The big headline in business papers today – that Reliance Communications (RCom) and Aircel will merge to create a 50:50 joint venture between Anil Ambani and Maxis Communications of Malaysia – is not the real one. The real headline should read: “RCom-Aircel merger prepares ground for one partner to exit at the appropriate time.” It could, of course, be both partners exiting in favour of a more moneyed giant. It is a case of promoter fatigue.

But first, a few details about how this merger of equals is going to be done. RCom will unload its customer-facing wireless business into a new special purpose vehicle (SPV), leaving the tower and global (Flag Telecom) units out of it. This SPV will then merge with Aircel, where both partners will have equal directors on the board, but both Anil Ambani and Maxis owner T Ananda Krishnan may stay out, leaving the company in professional hands. After this merger, both will dilute 12.5 percent each, and invite a third partner in an unstable menage a trois, leaving no dominant partner in the venture. Sistema, which got merged to RCom and retains a 10 percent stake in the company, is being asked to put in money. (Read the details here).

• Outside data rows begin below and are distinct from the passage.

Computed values

Within harmonic transition-state theory on rev-vdW-DF2, the transfer of one hydrogen atom from adsorbed CH₃ to the Mo/N-terminated β-Mo₂N(001) surface to leave adsorbed CH₂ (remark: this method missed its lab check on barriers) is found to have a decadic logarithm of the forward rate coefficient in s⁻¹ at 200 °C of 7.4, a decadic logarithm of the forward rate coefficient in s⁻¹ at 300 °C of 8.4, a decadic logarithm of the forward rate coefficient in s⁻¹ at 400 °C of 9.1 and a log10 of the reverse rate coefficient in s⁻¹ per surface site at 300 °C, for unit coverages of the reacting species of 4.9.

the reaction Al(N(CH3)2)(CH3)2* → Al(CH3)2* + N(CH3)2* on Mo(110) was studied in harmonic transition-state theory on optB88-vdW//rev-vdW-DF2 (remark: the same calculation in rev-vdW-DF2 missed its lab check on barriers), where its decadic logarithm of the forward rate coefficient in s⁻¹ at 200 °C equals 7.9, its decadic logarithm of the forward rate coefficient in s⁻¹ at 300 °C equals 8.8, its decadic logarithm of the forward rate coefficient in s⁻¹ at 400 °C equals 9.3, its log10 of the reverse rate coefficient in s⁻¹ per surface site at 300 °C, for unit coverages of the reacting species equals 7.6 and its log10 of the probability of reaction per surface impingement from the gas at 300 °C equals 0.0.

Within harmonic transition-state theory on rev-vdW-DF2, loss of one H atom from adsorbed SiH₂Cl₂ to the surface, forming SiHCl₂* and H*, on Si-terminated NbSi₂(101̄2) (remark: this method missed its lab check on barriers) is found to have a decadic logarithm of the forward rate coefficient in s⁻¹ at 200 °C of 13.0, a decadic logarithm of the forward rate coefficient in s⁻¹ at 300 °C of 13.1, a decadic logarithm of the forward rate coefficient in s⁻¹ at 400 °C of 13.1, a log10 of the reverse rate coefficient in s⁻¹ per surface site at 300 °C, for unit coverages of the reacting species of 9.4 and a log10 of the probability of reaction per surface impingement from the gas at 300 °C of 0.0.

the reaction Ir(acac)3* → Ir(CH3C(O)CC(CH3)O)(acac)2* + H* on Ir(111) precovered with 5.0 O per nm² (1.61 nm² cell, acac: acetylacetonate) was studied in harmonic transition-state theory on r²SCAN+rVV10//rev-vdW-DF2 (remark: the same calculation in rev-vdW-DF2 missed its lab check on clean surfaces' barriers; may be too fast, as any rise to the separated fragments isn't counted), where its decadic logarithm of the forward rate coefficient in s⁻¹ at 200 °C equals 8.7, its decadic logarithm of the forward rate coefficient in s⁻¹ at 300 °C equals 9.4 and its decadic logarithm of the forward rate coefficient in s⁻¹ at 400 °C equals 10.0.

the reaction cyclo[CH(SiCl3)CHCHCHCH]* → cyclo[CH(SiCl2)CHCHCHCH]* + Cl* on Ni/Si-terminated NiSi(010) (axes b < a < c) was studied in harmonic transition-state theory on optB88-vdW//rev-vdW-DF2 (remark: the same calculation in rev-vdW-DF2 missed its lab check on barriers), where its decadic logarithm of the forward rate coefficient in s⁻¹ at 200 °C equals -1.9, its decadic logarithm of the forward rate coefficient in s⁻¹ at 300 °C equals 0.7, its decadic logarithm of the forward rate coefficient in s⁻¹ at 400 °C equals 2.6, its log10 of the reverse rate coefficient in s⁻¹ per surface site at 300 °C, for unit coverages of the reacting species equals -7.5 and its log10 of the probability of reaction per surface impingement from the gas at 300 °C equals -0.1.

Within harmonic transition-state theory on rev-vdW-DF2, the reaction Rh(chd)* + O* → Rh* + cyclo[CH(O)CHCH2CH2CHCH]* on Rh(211) (chd: 1,3-cyclohexadiene) (remark: this method missed its lab check on barriers; the barrier may be too low, as DFT didn't follow the whole path) is found to have a log10 of the forward rate constant in s⁻¹ at 200 °C, per site at unit coverages of -15.1, a log10 of the forward rate constant in s⁻¹ at 300 °C, per site at unit coverages of -10.3, a log10 of the forward rate constant in s⁻¹ at 400 °C, per site at unit coverages of -6.8 and a log10 of the reverse rate coefficient in s⁻¹ per surface site at 300 °C, for unit coverages of the reacting species of 2.6.

Within harmonic transition-state theory on optB88-vdW//rev-vdW-DF2, CH₂ICHO* → CH₂ICO* + H* on Ru(0001) (remark: the same calculation in rev-vdW-DF2 missed its lab check on barriers; a reactant or product has no intact minimum; further bonds break past the saddle) is found to have a decadic logarithm of the forward rate coefficient in s⁻¹ at 200 °C of 12.4, a decadic logarithm of the forward rate coefficient in s⁻¹ at 300 °C of 12.5, a decadic logarithm of the forward rate coefficient in s⁻¹ at 400 °C of 12.7 and a log10 of the probability of reaction per surface impingement from the gas at 300 °C of 0.0.

Within harmonic transition-state theory on optB88-vdW//rev-vdW-DF2, H atom transfer from adsorbed CHCHCHCHCH to the Al-terminated θ-CuAl₂(001) surface, leaving CHCHCCHCH* (remark: the same calculation in rev-vdW-DF2 missed its lab check on barriers) is found to have a decadic logarithm of the forward rate coefficient in s⁻¹ at 200 °C of 3.3, a decadic logarithm of the forward rate coefficient in s⁻¹ at 300 °C of 5.1, a decadic logarithm of the forward rate coefficient in s⁻¹ at 400 °C of 6.4 and a log10 of the reverse rate coefficient in s⁻¹ per surface site at 300 °C, for unit coverages of the reacting species of 4.1.

the elementary step CH₃C(C)CH* → CH₃CCH* + C* on Al₃Sc(111) with mixed Al/Sc termination was studied in harmonic transition-state theory on r²SCAN+rVV10//rev-vdW-DF2 (remark: the same calculation in rev-vdW-DF2 missed its lab check on barriers), where its decadic logarithm of the forward rate coefficient in s⁻¹ at 200 °C equals -2.2, its decadic logarithm of the forward rate coefficient in s⁻¹ at 300 °C equals 0.4 and its decadic logarithm of the forward rate coefficient in s⁻¹ at 400 °C equals 2.2.

Al–Cp bond cleavage in CpAl(N(CH₃)₂)2* yielding Al(N(CH₃)₂)2* and surface-bound Cp on the Al/Rh termination of RhAl(110) was studied in harmonic transition-state theory on RPBE//rev-vdW-DF2 (remark: an earlier saddle may be higher), where its decadic logarithm of the forward rate coefficient in s⁻¹ at 200 °C equals 13.0, its decadic logarithm of the forward rate coefficient in s⁻¹ at 300 °C equals 13.1, its decadic logarithm of the forward rate coefficient in s⁻¹ at 400 °C equals 13.1, its log10 of the reverse rate coefficient in s⁻¹ per surface site at 300 °C, for unit coverages of the reacting species equals 2.0 and its log10 of the probability of reaction per surface impingement from the gas at 300 °C equals -6.8.

Within harmonic transition-state theory on r²SCAN+rVV10//rev-vdW-DF2, the dissociation of adsorbed SiF₃I into adsorbed SiF₂I and adsorbed F on the Ru/Si-terminated (110) surface of CsCl-type RuSi (remark: the same calculation in rev-vdW-DF2 missed its lab check on barriers; only an estimate, as no saddle converged) is found to have a decadic logarithm of the forward rate coefficient in s⁻¹ at 200 °C of 0.6, a decadic logarithm of the forward rate coefficient in s⁻¹ at 300 °C of 2.6, a decadic logarithm of the forward rate coefficient in s⁻¹ at 400 °C of 4.0, a log10 of the reverse rate coefficient in s⁻¹ per surface site at 300 °C, for unit coverages of the reacting species of -3.4 and a log10 of the probability of reaction per surface impingement from the gas at 300 °C of -8.7.

Within harmonic transition-state theory on r²SCAN+rVV10//rev-vdW-DF2, the surface step cyclo[CH(SiCl)CHCHCHCH]* → (Cp)* + SiCl* on the Si-terminated C54-TiSi₂(111) surface (remark: the same calculation in rev-vdW-DF2 missed its lab check on barriers) is found to have a decadic logarithm of the forward rate coefficient in s⁻¹ at 200 °C of 4.0, a decadic logarithm of the forward rate coefficient in s⁻¹ at 300 °C of 5.5 and a decadic logarithm of the forward rate coefficient in s⁻¹ at 400 °C of 6.6.

Within harmonic transition-state theory on RPBE//rev-vdW-DF2, the reaction SiH3SiH2* → SiH3* + SiH2* on Mo/Si-terminated tetragonal MoSi2(110) (remark: an adsorbate has partly split) is found to have a decadic logarithm of the forward rate coefficient in s⁻¹ at 200 °C of 7.0, a decadic logarithm of the forward rate coefficient in s⁻¹ at 300 °C of 8.1 and a decadic logarithm of the forward rate coefficient in s⁻¹ at 400 °C of 8.8.

Within harmonic transition-state theory on optB88-vdW//rev-vdW-DF2, Ni(tmeda)Cl₂* + AlH(CH₃)₂* → Ni(tmeda)Cl* + AlH(CH₃)₂Cl* on the Al/Ni-terminated NiAl(110) surface (tmeda: tetramethylethylenediamine) (remark: the same calculation in rev-vdW-DF2 missed its lab check on barriers; only an estimate, as no saddle converged; further bonds break past the saddle) is found to have a log10 of the forward rate constant in s⁻¹ at 200 °C, per site at unit coverages of 7.8, a log10 of the forward rate constant in s⁻¹ at 300 °C, per site at unit coverages of 8.4, a log10 of the forward rate constant in s⁻¹ at 400 °C, per site at unit coverages of 8.9 and a log10 of the reverse rate coefficient in s⁻¹ per surface site at 300 °C, for unit coverages of the reacting species of 3.1.

Within harmonic transition-state theory on optB88-vdW//rev-vdW-DF2, N(CH₃)₂(ads) → CH₃NCH₂(ads) + H(ads) on Al-terminated γ-TiAl(110) (remark: the same calculation in rev-vdW-DF2 missed its lab check on barriers) is found to have a decadic logarithm of the forward rate coefficient in s⁻¹ at 200 °C of 1.1, a decadic logarithm of the forward rate coefficient in s⁻¹ at 300 °C of 3.2, a decadic logarithm of the forward rate coefficient in s⁻¹ at 400 °C of 4.6 and a log10 of the reverse rate coefficient in s⁻¹ per surface site at 300 °C, for unit coverages of the reacting species of 3.9.

Within harmonic transition-state theory on r²SCAN+rVV10//rev-vdW-DF2, loss of one I atom from adsorbed AlFI₂ to the surface, forming AlFI* and I*, on Al-terminated Al₃Ta(110) (remark: the same calculation in rev-vdW-DF2 missed its lab check on barriers) is found to have a decadic logarithm of the forward rate coefficient in s⁻¹ at 200 °C of 6.7, a decadic logarithm of the forward rate coefficient in s⁻¹ at 300 °C of 7.7, a decadic logarithm of the forward rate coefficient in s⁻¹ at 400 °C of 8.4, a log10 of the reverse rate coefficient in s⁻¹ per surface site at 300 °C, for unit coverages of the reacting species of 12.2 and a log10 of the probability of reaction per surface impingement from the gas at 300 °C of 0.0.

loss of one H atom from adsorbed AlH₃F to the surface, forming AlH₂F* and H*, on Al-terminated Al₃Ti(110) was studied in harmonic transition-state theory on RPBE//rev-vdW-DF2, where its decadic logarithm of the forward rate coefficient in s⁻¹ at 200 °C equals 13.0, its decadic logarithm of the forward rate coefficient in s⁻¹ at 300 °C equals 13.0, its decadic logarithm of the forward rate coefficient in s⁻¹ at 400 °C equals 13.0 and its log10 of the reverse rate coefficient in s⁻¹ per surface site at 300 °C, for unit coverages of the reacting species equals 11.9.

CH₂CH* → C₂H₂* + H* on Cu(111) was studied in harmonic transition-state theory on optB88-vdW//rev-vdW-DF2 (remark: the same calculation in rev-vdW-DF2 missed its lab check on barriers), where its decadic logarithm of the forward rate coefficient in s⁻¹ at 200 °C equals 3.8, its decadic logarithm of the forward rate coefficient in s⁻¹ at 300 °C equals 5.3, its decadic logarithm of the forward rate coefficient in s⁻¹ at 400 °C equals 6.4 and its log10 of the reverse rate coefficient in s⁻¹ per surface site at 300 °C, for unit coverages of the reacting species equals 6.0.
charge-compensated Gd-doped tetragonal Hf$_{0.5}$Zr$_{0.5}$O$_2$ (P42/nmc) with Gd on 6.25% of cation sites and vacancies on 1.56% of O sites, clamped to the polar phase's (111) plane at -2% biaxial strain, in its own lowest orientation, one quasi-random Hf15Zr15Gd2O63 cell by r2SCAN (remark: the same calculation in r2SCAN+rVV10 missed its lab check; the tetragonal cell is distorted, and is tetragonal only on average) => energy relative to the polar Pca21 film -5.3 meV per formula unit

The merger is thus about getting somebody else to bring in extra money with a combined 25 percent stake dilution in his favour (possibly for around Rs 6,000 crore), with minimal additional cash commitments from the two main partners themselves. It is also significant that Ambani is keeping the tower business out, which means he will get cash for that sale, when it happens.

A cashless merger is like a loveless marriage of convenience. It is meant for a limited purpose and not for consummation.

The precipitating factor in this loveless marriage may have been the arrival with a bang of brother Mukesh Ambani’s Reliance Jio, which is speeding up the pace of consolidation in the industry. But the problem with mergers is that the logic of two plus two equals five usually fails to deliver in the end.

The two plus two equal five logic in the RCom-Aircel case runs thus: the combined entity will have nearly 180 million users, with an 11-12 percent revenue market share. It will become the fourth largest telecom company in India after Bharti Airtel, Vodafone and Idea. Plus, there is talk of synergies worth Rs 20,000 crore in operations and capex, and a large spectrum holding of nearly 450 Mhz across the country in 2G, 3G and 4G.

But the underlying logic of the merger, which will take at least six months to clear the regulatory and legal hurdles, is exit of one or both partners. It is not meant to be a marriage that lasts. Here’s why:

First, no joint venture with equal ownership has ever lasted in India. And once the stakes are diluted to 37.5 percent each for RCom and Maxis after inducting a third partner, neither will have anything more than an investor’s interest in the company. A promoter-less company offers the ideal opportunity for one or both partners to exit when the time is ripe. It makes no sense to keep idle investments only for dividends, and especially in an industry that is going to need more capital in future for spectrum and investment in tower networks.

Second, the merged entity will face a tough first two years, as the focus will have to be internal, not the customers, as networks, people, systems, and customer profiles are merged. The partners will also have to strengthen their spectrum holdings to retain customers when the profitable parts of demand shift from voice to data. The forthcoming spectrum auctions in October may need both Aircel and RCom to bid for some circles – raising the debt for both companies. This is probably why they want a third partner – to foot this bill. At the time of the merger, the debt profiles of both may be higher than now (Rs 14,000 crore each, adding to Rs 28,000 crore in the merged entity).

Third, both partners are underinvesting in customers and growth. In May, RCom lost over a million customers. And Aircel sold Rs 3,500 crore worth of 2,300 Mhz spectrum to Bharti Airtel in eight circles. This is hardly indicative of a promoter’s willingness to stay in for the long haul. Cost savings are driving this merger.

Fourth, it is not clear how the rump listed entity – the one left with the tower and Flag Telecom business – will fare once the wireless part is carved out into an SPV. The SPV automatically provides a limited exit for RCom from telecom services, minus the hardware part (towers, Flag, etc).

So, make no mistake. This merger is about future exit by promoters, not anything else. It is defensive in nature in the short-term, to prevent a rapid erosion in enterprise value when the competition is hotting up.